There's more than one way to add a lawyer
by Ed Poll
A coaching client recently asked me for help with a dilemma. He had the opportunity to enhance the profitability of his practice by adding the services of a lawyer who focused in a very specialized field of health law.
The question was how best to add those services: by direct hiring or through a contract arrangement? My reply was that the simplest arrangement, a direct hire, is often the best option; however, that is feasible only if the overall business health of the firm supports it.
There will be expenses incurred over and beyond the salary and benefits of the new lawyer, from additional liability insurance costs to overhead for staff and equipment. There is also the practical issue of whether the firm’s office space can accommodate a new body.
A second option would be to add the additional lawyer full time, but located off-site in a virtual office. Such an arrangement would involve minimal expenditures on physical space, as contact with clients or the supervising lawyer is largely through e-mail, Internet portal or telephone.
There is no ethical prohibition of such an arrangement. The eLawyering Task Force of the American Bar Association’s Law Practice Management Section has prepared draft guidelines that primarily emphasize the need for a secure, encrypted website for maintaining client confidentiality in all aspects of any representation. If the arrangement is acceptable to both lawyers and to clients, it should work — provided, as always, that the firm’s finances support another member.
The third option, a contract arrangement, is the trickiest to manage. At its heart is the issue of how to bill the client for the contracted services. Litigation concerning this issue has generally concluded that the contract attorney is not an out-of-pocket expense for billing purposes.

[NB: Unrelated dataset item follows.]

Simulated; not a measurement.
{"formula": "Ag2ScF5", "space_group": "Pnma", "property": "electric field gradients and quadrupole couplings", "method": {"name": "r²SCAN", "program": "dft", "known_error": "In our tests on 74 crystals, 83 quadrupole couplings of various elements lay typically 10% from the measured ones, and within 25% four times in five, though small ones can be far off."}, "notes": ["The gradients are for atoms at rest. Vzz is the tensor's principal value of largest size. A coupling is the size of eQVzz/h, for the isotope's tabulated quadrupole moment Q (Stone, IAEA, INDC(NDS)-0833, 2021). A site's number counts its element's sites in the structure's order.", "The remaining notes are on the crystal's structure and ground state.", "r²SCAN puts Cu's and Ag's filled d levels too high, so such a compound's gap is typically 1 to 2 eV too narrow, and can close."], "caution": "Some of these results are doubtful; see the notes after them.", "structure": {"cell": {"a": 10.161, "b": 6.65, "c": 6.159}, "sites": [["Ag", "8d", 0.172, 0.0031, 0.0391], ["Sc", "4c", 0.0042, 0.25, 0.5693], ["F", "4c", 0.017, 0.25, 0.9031], ["F", "4c", 0.1662, 0.25, 0.3781], ["F", "4c", 0.3095, 0.25, 0.8334], ["F", "8d", 0.0745, 0.5405, 0.6507]], "relaxed_in": "r²SCAN", "starting_structure": "a guess, made by putting other elements into another crystal's structure, and relaxing or resizing it with learned potentials"}, "values": {"sites": {"Ag": {"Vzz_1e21_V_per_m2": -3.21, "asymmetry": 0.85}, "Sc": {"Vzz_1e21_V_per_m2": -2.29, "asymmetry": 0.25, "Vzz_axis": "at 24° to its shortest bond (to F)", "isotope": "45Sc", "quadrupole_coupling_size_MHz": 12.2, "highest_NQR_line_MHz": 2.6}, "F1": {"Vzz_1e21_V_per_m2": 2.31, "asymmetry": 0.28}, "F2": {"Vzz_1e21_V_per_m2": 1.54, "asymmetry": 0.76}, "F3": {"Vzz_1e21_V_per_m2": -1.48, "asymmetry": 0.04}, "F4": {"Vzz_1e21_V_per_m2": -3.05, "asymmetry": 0.74}}}, "ground_state": {"method": "r²SCAN", "program": "dft", "energy_above_hull_meV_per_atom": 0, "magnetic_order": "none"}, "notes_on_the_results": {"notes": ["Where the asymmetry is near 1, Vzz's sign and axis say little."]}, "run_times": {"this_property": ["r²SCAN single point with electric field gradients (32 atoms, 90 k-points): 13 s on 16 vCPUs (AMD EPYC)."]}}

Firms are not required to bill the client at the cost to them for the contract attorney’s time. They may bill at an “attorney’s rate,” a standard flat rate, or any rate that is established in the engagement agreement and is acceptable to the client. The rate can be high enough to cover “overhead” expenses of the firm’s own staff, such as secretarial help, paralegals, word processors, etc.

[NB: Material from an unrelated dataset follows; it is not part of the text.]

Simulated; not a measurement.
{"formula": "RbNbBr3Cl3", "space_group": "R3m", "property": "orbital make-up of the electronic states", "method": {"name": "r²SCAN+rVV10, with Löwdin's projections of the states", "program": "our DFT code", "known_error": "In our tests on 61 crystals, our DFT code and VASP agreed within 0.05 eV on a centre and 1 point on a share nine times in ten, but another choice of orbitals often changes a share by 10 to 60% of itself, and typically moves a centre by 0.1 eV, or by 0.3 for an early metal's d and 0.7 for a metal's p."}, "notes": ["Our DFT code projects the states on free atoms' orbitals, made orthogonal by Löwdin's method, and our own script averages over energy, so counts and shares are approximate.", "A shell's centre is the mean energy of the middle 80% of its filled states, over all its element's atoms, and its marks are the means around their 10% and 90% points. Its count includes its share of the bonds, so a formally empty shell has one too.", "Energies are from the valence-band top, and states are counted down to −17 eV. A shell may have gaps between its marks, so its centre is a mean and needn't be a level. Weight in a distant band can pull a mark far out, and the centre too.", "The shares of the highest filled and the lowest empty state are means over any states that are degenerate with them. Those within 0.3 eV can differ, since a flatter band nearby can outweigh that state.", "The rest of the states lies in shells that aren't named, such as most elements' outer s, or in no orbital, as between the atoms. Most metals' empty p shells aren't projected on, so their neighbours' counts and shares take in part of that weight.", "These states are calculated without spin–orbit coupling, which would split Br 4p and Rb 4p.", "The remaining notes are on the crystal's structure and ground state.", "The gap of a halide in r²SCAN+rVV10 is typically 25 to 35% too narrow, by our tests."], "structure": {"cell": {"a": 7.269, "c": 17.283}, "sites": [["Rb", "3a", 0, 0, 0], ["Nb", "3a", 0, 0, 0.2528], ["Br", "9b", 0.1633, 0.8367, 0.3374], ["Cl", "9b", 0.1792, 0.8208, 0.8409]], "relaxed_in": "r²SCAN+rVV10", "starting_structure": "a calculated one, made by putting other elements into a structure from the Materials Project or the Crystallography Open Database and relaxing it with the learned potential PET-OMat"}, "values": {"filled_shells": {"Rb 4p": {"electrons_per_atom": 6.0, "centre_eV": -9.32, "lower_mark_eV": -9.4, "upper_mark_eV": -9.3}, "Nb 4d": {"electrons_per_atom": 3.5, "centre_eV": null, "lower_mark_eV": null, "upper_mark_eV": -2.4}, "Br 4p": {"electrons_per_atom": 5.3, "centre_eV": -1.49, "lower_mark_eV": -3.3, "upper_mark_eV": -0.3}, "Cl 3p": {"electrons_per_atom": 5.4, "centre_eV": -2.25, "lower_mark_eV": -3.7, "upper_mark_eV": -0.8}}, "shares_within_0.3_eV_of_the_valence_band_top_percent": {"Br 4p": 86, "Cl 3p": 13, "Nb 4d": 1}, "shares_within_0.3_eV_of_the_conduction_band_bottom_percent": {"Nb 4d": 68, "Br 4p": 14, "Cl 3p": 14, "the rest": 4}, "shares_of_the_highest_filled_state_percent": {"Br 4p": 87, "Cl 3p": 12}, "shares_of_the_lowest_empty_state_percent": {"Nb 4d": 70, "Cl 3p": 13, "Br 4p": 11, "the rest": 6}}, "ground_state": {"method": "r²SCAN+rVV10", "program": "our DFT code", "energy_above_hull_meV_per_atom": 33, "magnetic_order": "none"}, "notes_on_the_results": {"notes": ["Part of Nb 4d lies far down, among the s bands, which pull its lower mark down to −10.4 eV, and can pull its centre too, which comes out at −3.61 eV, so neither is given as a value.", "The highest energy at which Rb 4p holds most of the states is −9.27 eV, and the next band begins 5.00 eV above that."]}, "run_times": {"this_property": ["Our DFT code, r²SCAN+rVV10 single point with density of states (8 atoms, 5×5×5 k-mesh, 10×10×10 k-mesh for the density of states): 28 s on 16 vCPUs (Intel Xeon)."]}}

Such an arrangement can carry the perils and pitfalls of “fee splitting” and thus be covered under the Code of Professional Conduct. Model Rule 1.5 declares that fee-splitting is acceptable if both lawyers involved contribute something of value, the client agrees in writing, and the total fee is reasonable.

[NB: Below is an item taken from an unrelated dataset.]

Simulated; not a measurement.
{"formula": "MnNbO4", "space_group": "P2/c", "property": "effective masses", "method": {"name": "r²SCAN+U without spin–orbit coupling or phonons, as the bare bands' conductivity masses, averaged over each edge's carriers at 300 K", "program": "The DFT code and BoltzTraP2 26.3.1", "known_error": "We have no test on magnets, whose masses depend strongly on the functional and the U."}, "notes": ["A carrier's mass is the harmonic mean over directions.", "The distance to the next band is the least at one k-point, among the states within 0.1 eV of the edge.", "The moments are held in their order, which a real crystal may have lost at 300 K. Another order, even of nearly the same energy, can halve or double a heavy mass.", "These masses can depend strongly on the U, and with the same U two codes differed by a quarter in one of our tests. Real carriers in such a crystal may hop as small polarons, which are left out.", "The remaining notes are on the crystal's structure and ground state.", "In our tests on oxides, the gap in r²SCAN with a U missed measured ones by 0.5 eV on average, and was about as often too wide as too narrow.", "r²SCAN+U can choose the wrong magnetic order, or give one to a crystal that really has none."], "caution": "Some of these results are doubtful; see the notes after them.", "values": {"electron_mass_mₑ": 1.5, "electron_masses_by_direction_mₑ": {"at 20° from [10−1]": 0.96, "at 23° from the normal to the bc plane": 1.9, "along b": 2.0}, "electron_density_of_states_mass_mₑ": 1.5, "effective_density_of_conduction_states_at_300_K_per_cm3": 4.4e+19, "distance_to_the_next_conduction_band_of_its_spin_eV": 0.23, "hole_mass_mₑ": 1.1, "hole_masses_by_direction_mₑ": {"at 8° from [10−1]": 0.57, "along b": 1.2, "at 5° from [101]": 5.2}, "hole_density_of_states_mass_mₑ": 1.5, "effective_density_of_valence_states_at_300_K_per_cm3": 4.4e+19, "distance_to_the_next_valence_band_of_its_spin_eV": 0.59}, "structure": {"cell": {"a": 4.665, "b": 5.686, "c": 4.963, "beta": 91.63}, "sites": [["Mn", "2e", 0, 0.1595, 0.25], ["Nb", "2f", 0.5, 0.6724, 0.25], ["O", "4g", 0.2268, 0.1242, 0.5698], ["O", "4g", 0.278, 0.3861, 0.0721]], "relaxed_in": "r²SCAN+U (U = 1.7 eV on Mn)", "starting_structure": "a calculated one from the Alexandria database"}, "ground_state": {"method": "r²SCAN+U", "program": "dft", "energy_above_hull_meV_per_atom": 17, "magnetic_order": "antiferromagnetic"}, "notes_on_the_results": {"notes": ["The gap of these bands, 0.80 eV, is well under HSE06's, 2.05, but HSE06 can overstate the gaps of such compounds, so either may be the nearer.", "The magnetic cell is twice as large as the crystal's primitive cell. That folds the bands, so the next band can be the same one, brought from another wavevector."]}, "run_times": {"this_property": ["r²SCAN+U single point with band energies, 5 runs (24 atoms, 150 k-points, spin-polarised): from 27 s (bands at 67 k-points) to 1.7 min (bands at 320 k-points) on 16 vCPUs (AMD EPYC), summing to 4.5 min.", "BoltzTraP2, band interpolation and Boltzmann transport (24 atoms, 8 bands, 586 irreducible k-points): 6 s on 4 vCPUs (AMD EPYC).", "Together these used 73 vCPU-minutes."]}}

That is distinctly different from outsourcing a service like photocopying. In the contract lawyer arrangement, the outsourcing attorney contributes (presumably) oversight of the outsourced legal work and interface with the client on how that legal work is applied.
A second, equally obvious concern can be surprisingly overlooked: The attorneys involved should have their own arrangement in writing. Many courts have ruled that referral or split fees cannot be collected in full if there is not full documentation from either the client or the attorney.
Attorneys who don’t get written confirmation of an outsourcing agreement often have little recourse but to sue. And courts may take a dim view of such lack of self-protection.